Myanmar's military junta has increasingly carried out unlawful airstrikes harming civilians in its military operations against a coalition of opposition and ethnic armed groups, Human Rights Watch said today. Governments that provide transfers or assistance of arms or materiel to the junta forces risk being complicit in war crimes.
Three years since the February 1, 2021, coup in Myanmar, the junta's widespread and systematic abuses against the population - including arbitrary arrests, torture, extrajudicial killings, and indiscriminate attacks on civilians - amount to crimes against humanity and war crimes. In 2023, Human Rights Watch investigations found that the military's unlawful airstrikes in Sagaing Region and Kachin State were apparent war crimes.
"Concerned governments should be doing more to curb the junta's capacity to commit appalling laws-of-war violations," said Elaine Pearson, Asia director at Human Rights Watch. "United Nations member countries should urge the UN Security Council to impose an arms embargo on Myanmar, including sanctions on jet fuel that facilitates unlawful air attacks on civilians."
The United Nations High Commissioner for Human Rights Volker Türk said in a statement on January 30 that Myanmar's deteriorating human rights situation was now in "free fall."
"The people of Myanmar have been suffering for too long," Türk said. "Since the end of October last year, their situation has deteriorated even further as a result of the long-established tactics of the military to target them."
On October 27, 2023, the Three Brotherhood Alliance - an anti-junta coalition of the Arakan Army, Myanmar National Democratic Alliance Army, and the Ta'ang National Liberation Army - began Operation 1027, an offensive that seized Myanmar military outposts in northern Shan State. The offensive also triggered opposition attacks on Myanmar security forces elsewhere in the country.
The junta responded to the attacks with military operations that have involved serious violations of the laws of war.
Amnesty International determined that junta forces most likely used cluster munitions during attacks on the town of Namkham in Shan State in early December. The use of cluster munitions, large weapons that include dozens of smaller weapons known as submunitions, is inherently indiscriminate and constitutes a war crime.

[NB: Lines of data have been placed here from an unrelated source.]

Learned estimates of DFT results.

Ag3 Cr2 In2 Rh1 Te8 [Aem2, no. 39] was studied in ML-r2SCAN+rVV10, where its elastic anisotropy index Aᵁ equals 0.68.

Within ML-DFT-r2SCAN, Ge1 O6 Se2 [P2_1/c, no. 14] is found to have a valence-band separation E_v1 − E_v2 of 0.004 eV.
Values estimated by a neural network for possibly hypothetical materials (not first-principles results).

| Compound | Symmetry | Method | α_direct at λ = 589 nm [per μm] |
|---|---|---|---|
| Hf2 P2 S9 | Cmce, #64 | ML-r2SCAN shifted to the HSE06 gap | 0.0 |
Estimates, from a fitted model

Each compound, then its ML-estimated band gap [electron volts]
Bi$_{11}$Tl$_3$Mg$_2$Te$_{20}$: 0.23
NbLiBa$_3$O$_6$: 3.79
KTbTe4: 0.92
CeO$_{1.8}$S$_{0.2}$: 2.84
B$_{1.04}$Al$_{0.96}$Te$_3$: 1.56
Ru$_3$Bi$_2$MnSr$_4$O$_{15}$: 0.76
Mn$_2$BaSe$_3$: 2.08
Mn$_{0.15}$TePb$_{0.85}$: 0.44
Y0.98Pr0.02PO4: 8.51
La10P3H5Au4O28: 2.89
Hf2MnAg2Hg3S9: 1.67
NiGaS (No. 61): 0.82
PbY$_2$O$_4$: 3.48
RbPr2Na3O5: 4.13
Co$_2$Lu$_2$Tb$_3$ClO$_{10}$: 2.40
PdBr$_2$O$_6$: 1.83
Bi$_7$InTe$_9$Se$_3$: 0.34
Pb$_2$TlI$_5$: 2.36
Pb$_2$InCsSe$_6$: 1.48
Ti$_{0.08}$Zr$_{0.92}$O$_2$ (No. 14): 4.39
Zn$_{0.1}$Sr$_{0.9}$O: 5.07
Gd$_5$O$_{10}$Te$_{1.3}$Ir$_{0.7}$Br$_3$: 2.32
Co2.1Zn0.9P2O8: 3.93
Ca$_4$Te$_6$Cl$_6$O$_{13}$ (No. 2): 4.14
Co$_{0.3448}$Ni$_{1.3792}$H$_{2.447}$Cl: 2.47
Eu$_3$BTeO$_9$: 2.79
Mg$_{0.4}$Mn$_{0.6}$SiN$_2$ (No. 33): 3.68
In$_2$FeS$_{3.1}$Se$_{0.9}$: 1.31
KGa$_{0.08}$Sb$_{0.92}$S$_2$: 1.88
Nb$_3$Ca$_2$NaO$_{10}$: 3.66
Tb$_6$Dy$_3$Cs$_{11}$Te$_{19}$: 1.98
Bi$_2$Mn$_2$Eu: 0.16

The renewed fighting within weeks displaced about 600,000 people across Myanmar. Humanitarian agencies and local organizations have struggled to respond to the surge in displacement.

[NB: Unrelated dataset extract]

ML-r2SCAN meta-GGA predicts that CaIn4Pb5 (100) [Cmmm] has an adsorption energy of H by r2SCAN of 0.39 eV. ML-RPBE predicts that Tl17Te24 (101) [I-4] has an adsorption energy of N by RPBE of 1.70 eV. ML-RPBE predicts that SiIn3 (112) [I4/mmm] has an adsorption energy of CO by RPBE of -0.28 eV. ML-RPBE gives ScIn (101) [P4/mmm] an adsorption energy of H by RPBE of -0.53 eV. an ML model of the study of adsorption in HSE06 (starting from r2SCAN's structures) gives ordered Ba0.25Sr0.5Ca0.25 (210) [F-43m] an adsorption energy of HCOO by HSE06 of -3.65 eV. an ML model of the study of adsorption in HSE06+D4 (starting from r2SCAN's structures) gives Na3Cr4Si3Bi8Te15 (001) [Cm] an adsorption energy of H by HSE06+D4 of -0.09 eV. ML-RPBE gives Sr4P3 (100) [I-43d] an adsorption energy of OH by RPBE of -1.07 eV. an ML model of the study of adsorption in HSE06 (starting from r2SCAN's structures) gives the (110) surface of FeAl3 [Pm-3m] an adsorption energy of H by HSE06 of -0.42 eV.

An unknown number of civilians have been killed and injured in recent airstrikes. An aid worker in Muse township near the China border told Human Rights Watch that his friend fled from Namhkam after his wife was killed in a junta airstrike on December 1, an incident reported by the Shan Human Rights Foundation.
"He managed to hide their two children in the bunker when they first heard the sounds of a jet," the aid worker said. "But his wife was showering as it was morning. … She didn't make it to the bunker and died right there when the junta dropped the bomb. He was injured too, and luckily the children are safe but now they don't have a mother."

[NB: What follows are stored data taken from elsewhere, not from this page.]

# Predictions of a model fitted to DFT for real and hypothetical materials

## ScNbO4 [C2/c], interstitial O, in the growth that favours it most
ML-r2SCAN with HSE06 band edges results
remark: further charges may be stable
formation energy E_f of the defect with charge +1 for a Fermi level at the top of the valence band: 1.75 eV

## K14Pb17O24 [P1]
ML-r2SCAN shifted to the HSE06 gap results
direct contribution to the absorption coefficient at 589 nm: 0.0 per μm

## In₂Ir₄Zn₃ [Fmmm]
ML-DFT-r2SCAN results
reflectivity (450 nm): 48.2 %

## GdLu₅Cr₂C₃N₄ [P3m1]
ML-vdW-DF-cx results
DOS(E_F): 0.254 per eV per atom

## BaLiScTe2Se [Cmcm], F on Se's site, in the growth that favours it most
ML-r2SCAN+rVV10 with HSE06 band edges results
remark: further charges may be stable
formation energy E_f of the defect with charge +1 for a Fermi level at the top of the valence band: 0.12 eV

## YSrLi [Cmcm]
ML-DFT-r2SCAN results
reflectivity at the dip: 48.7 %

## MgAs₂ [I4₁22], oxygen incorporated on the arsenic sublattice, defect formation energy minimized over growth conditions
ML-r2SCAN with HSE06 band edges results
remark: further charges may be stable
formation energy E_f of the defect with charge +1 for a Fermi level at the top of the valence band: 3.31 eV

## Cd3Se3I [Pnma]
ML-r2SCAN+rVV10 results
density of states effective mass of holes: 2.52 m_e

## Pd₄Si₃B [Pm]
ML-DFT-r2SCAN results
Young modulus: 176 GPa

## Dy₂Ni₂Ca [P4/mbm]
ML-DFT-r2SCAN results
elastic tensor component C13: 52 GPa

## Y2Pd3Zn5 [P-4m2]
ML-DFT-r2SCAN results
700–1350 nm absorption cross section per volume of a sphere in water in the small-particle limit: 3.32 μm²/μm³

## Lu₇TeI₁₂ [R-3]
ML-r2SCAN+rVV10 results
Young modulus: 34.7 GPa

## La₃PdRu₂ [Cmmm]
ML-DFT-r2SCAN results
N(E_F): 0.415 per eV per atom

## TiFeGa [Pnma]
ML-DFT-r2SCAN results
minimum unscreened ħω_p over polarizations: 2.39 eV

## K₇NaCo₂Ge₄O₁₁ [P2₁/c], at 300 kelvin
ML-r2SCAN+U results
four-phonon scattering as a percentage of all scattering of heat-carrying phonons: 19.5

## Mg₂InSb [P2₁/m]
ML-r2SCAN+rVV10 results
cohesion energy calculated with SO coupling: 2.44 eV atom⁻¹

A spokeswoman from a local ethnic and women's rights group, the Ta'ang Women's Organization, said she fled Namhkam township on December 2 after repeated junta airstrikes in her village. "At first, I hid with my family in a dirt bunker we had dug near our home," she said. "There were so many explosions … it was hard to tell whether it was all the same attack or many planes dropping bombs. The planes came day and night, and they also circled around us repeatedly even if they weren't dropping bombs."
The Armed Conflict Location and Event Data Project, which reports data on the Myanmar military's air and drone strikes, found strikes to have substantially increased since early 2022. This data is compiled from media reports and may significantly undercount the military's total air and drone strikes.
Canada, the European Union, the United Kingdom, and the United States have imposed and expanded sanctions since the coup, but sanctions on jet fuel have been inconsistent.
Canada is the only country to have imposed comprehensive sanctions on the export, sale, supply or shipment of aviation fuel to Myanmar. In 2023, the EU, UK, and US also introduced some sanctions that targeted private actors supplying fuel, arms and funds to Myanmar. However, five British companies are still providing insurance cover for deliveries of aviation fuel to Myanmar.
Governments in the region have not sent a clear message to Myanmar's junta concerning ongoing rights violations, Human Rights Watch said. Laos, as the 2024 chair of the Association of Southeast Asian Nations (ASEAN), should work with other ASEAN member countries to take a more robust approach that pressures the junta to end its abuses and remove restrictions on humanitarian assistance.
The European Union, whose foreign ministers will meet with ASEAN foreign ministers on February 2, should urge ASEAN members, in particular Thailand and Singapore, to cooperate in enforcing sanctions in their jurisdictions.
The UN Security Council should meaningfully follow up on its December 2022 resolution on Myanmar by imposing an arms embargo, including jet fuel, and refer the country situation to the International Criminal Court. Russia and China, which both abstained from the 2022 resolution, should not block stronger measures by the council.
Russia and China have continued to sell weapons to Myanmar's junta since the 2021 coup, according to the UN special rapporteur on the situation of human rights in Myanmar.
"Myanmar's people have been suffering for years under a junta that shows them no regard," Pearson said. "A stronger international response is still needed to press for an end to the military's abuses."